Metro 2033 (Dmitry Glukhovsky)

31 July 2013

Metro 2033

The year is 2033. The world has been reduced to rubble. Humanity is nearly extinct. The half-destroyed cities have become uninhabitable through radiation. Beyond their boundaries, they say, lie endless burned-out deserts and the remains of splintered forests. Survivors still remember the past greatness of humankind. But the last remains of civilisation have already become a distant memory, the stuff of myth and legend.

More than 20 years have passed since the last plane took off from the earth. Rusted railways lead into emptiness. The ether is void and the airwaves echo to a soulless howling where previously the frequencies were full of news from Tokyo, New York, Buenos Aires. Man has handed over stewardship of the earth to new life-forms. Mutated by radiation, they are better adapted to the new world. Man's time is over.

A few score thousand survivors live on, not knowing whether they are the only ones left on earth. They live in the Moscow Metro - the biggest air-raid shelter ever built. It is humanity's last refuge. Stations have become mini-statelets, their people uniting around ideas, religions, water-filters - or the simple need to repulse an enemy incursion. It is a world without a tomorrow, with no room for dreams, plans, hopes. Feelings have given way to instinct - the most important of which is survival. Survival at any price.

Average Rating:

Graham MacDonald (3 August 2013 09:35)

This was actually more fun to discuss than to read in a way. So many odd little semi-stories that went absolutely nowhere; a subway system of 40,000 people, none of whom where women; a rushed ending and possibly the clunkiest translation I've ever read combined to actually make this quite good fun to read. Not sure I'll be bothering with the sequels though. The moment where Artyom shows his adoptive father the photo he has assumed to be his mother all this time and his father just shrugs it off saying something like "It was a long time ago and I barely saw her" is pure comedy gold!

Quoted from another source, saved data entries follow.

First-principles data

Crystal; Space group; System; Functional; Remark; Result; lab value
free-standing ZrO₂ slab (parent phase: tetragonal P42/nmc, orientation: (112), cation layers: 8); -; indexed in a 3.6 × 3.6 × 5.2 Å basis, double-sided H₂O adsorption, 5 per side per 37 Å² cell; one-shot HSE06 on r²SCAN+rVV10 orbitals and geometries; "not checked against measurements; it may have no barrier to the lower form; some molecules are loosely bound and turn easily; sensitive to the arrangement of H; only metastable"; change in ionisation energy from the bare film (from the bulk band edge, mean of both faces) -0.24 eV; -
bare Ru(0001); -; "F atom (bonded to 3 Ru of the surface; one of 2 alike) of reacted XeF2 (split into Xe (on Ru) and 2 × F (on Ru)), coverage 0.99 per nm²"; r²SCAN ΔSCF on r²SCAN+rVV10 geometries; "its lab check passed, but had no case like this; other products may be lower"; core-level F 1s binding energy (from the Fermi level, calibrated to one measured line) 683.15 eV; -
the gas-phase dissociative electron attachment e⁻ + GaF2 → GaF + F⁻; -; -; r²SCAN-D4//ωB97X-D3(BJ); not checked against measurements; thermochemical threshold energy at 0 K -0.19 eV; -
bixbyite In₂O₃; -; substitutional Co impurity at the In site, q = 0, S = 2, 6-coordinate In site, mean In–O distance 2.18 Å, near-S₆ symmetry; PBEsol on HSE06 geometries; -; "net spin on all the Co atoms 2.97 electrons; net spin on all the In atoms 0.04 electrons; net spin on all the O atoms 0.98 electrons"; -
hexagonal SiC; #186; Bi substituting for Si at the (0001) single Shockley-type stacking fault, (4,2) in Zhdanov notation,, 6H polytype, Zhdanov notation read towards the Si face, charge state +1; r2SCAN; not checked against measurements; "segregation energy (on the site nearest the fault plane, negative if bound, from the side of the polar fault on which the guest's energy is lower) 0.082 eV; segregation energy (on the lowest site near the fault, negative if bound, from the side of the polar fault on which the guest's energy is lower) 0.027 eV"; -
amorphous SiO2 with 4.1 OH per nm²; -; "band of the skeletal bend at N bonded to two C and Hf (mixed with the skeletal bend at Hf bonded to three N and O; 2 modes per cell) at the reacting site after the step O-H* + Hf(NEtMe)4 → O-Hf(NEtMe)3* + HNEtMe, 1.5 nm² cell"; r²SCAN+rVV10; "one small patch, and a learned potential made the glass; the product may have lower forms; less sure, as it couples to atoms that were held"; share of the named motion in the band 31 %; -
melt-quenched amorphous InGaZnO₄ (quench rate 270 K/ps); -; "O atom (bonded to 2 In, 1 Ga and 1 Zn; 3.38 Å from the defect) at an O vacancy (charge +2; the missing O was bonded to 1 In, 1 Ga and 1 Zn; nearest metals Zn at 2.1 Å, In at 2.5 Å, Ga at 3.0 Å, Ga at 3.1 Å and Ga at 3.5 Å)"; r2SCAN; "not checked against measurements; a learned potential made the glass; without the cell's charged background, about 0.2 eV higher per unit of positive charge; with the core hole its sign may differ"; "initial-state O 1s binding-energy shift (relative to its element's mean in the defect-free film) -0.14 eV; initial-state O 1s binding-energy shift (relative to the same atom without the defect) 0.22 eV"; -
tetragonal AlTiN₂; #141; substitutional W impurity at the Al site, atomically ordered alloy; PBEsol on r²SCAN geometries; not checked against measurements; solution energy (against bulk W and bulk Al) 1.29 eV; -
gaseous RuCl3(NH2); -; name: amidotrichlororuthenium; PBE0-D3(BJ)//ωB97X-D3(BJ); not checked against measurements; "vertical ionization energy 8.91 eV; adiabatic ionization energy 8.77 eV; vertical electron affinity 2.15 eV"; -
gas-phase dissociative electron attachment e⁻ + Zn(SMe) → Zn + SMe⁻; -; -; CCSD(T)//ωB97X-D3(BJ); not checked against measurements; thermochemical threshold energy at 0 K -0.85 eV; -
Heusler LuCu2In; Fm-3m; -; RPBE; -; lattice constant a 6.6482 Å; a = 6.509 Å (diffraction)
gaseous Ti(OtBu)2; -; name: bis(tert-butoxo)titanium; ωB97M-V//ωB97X-D3(BJ); -; "Ti 4s share of the orbital emptied by vertical ionization 50 %; Ti 3d share of the orbital emptied by vertical ionization 46 %; root-mean-square radius of the orbital emptied by vertical ionization 1.6 Å"; -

Marc Reynolds (1 August 2013 13:14)

A very "bitty" book. It lacks any real coherent sense of plot - you wonder if the writer had any real plan when he set out to write this, or if he just had a series of "cool" ideas and decided to string them together. It feels more like a travelogue where the reader doesn't everget beneath the surface veneer of what is going on in any one place. It definitely suffers from the poor translation too.
There are enough good ideas scattered throughout, that I don't regret reading this, but it was a bit of a chore in places.

Sinclair Manson (1 August 2013 12:25)

I can't help feeling that there's a great book of short stories waiting to be hacked out of this novel. As it is, the many, many unrelated episodes muddle the main plot almost fatally. Plots start, stop and go nowhere, creating an impression of unfocussed hyperactivity. It was easy enough to read, despite the terrible mistakes that one assumes to have been made in the translation. It was quite good fun in a lot of places. However, all things considered, this seems like a book that needs some drastic editing or restructuring to really work.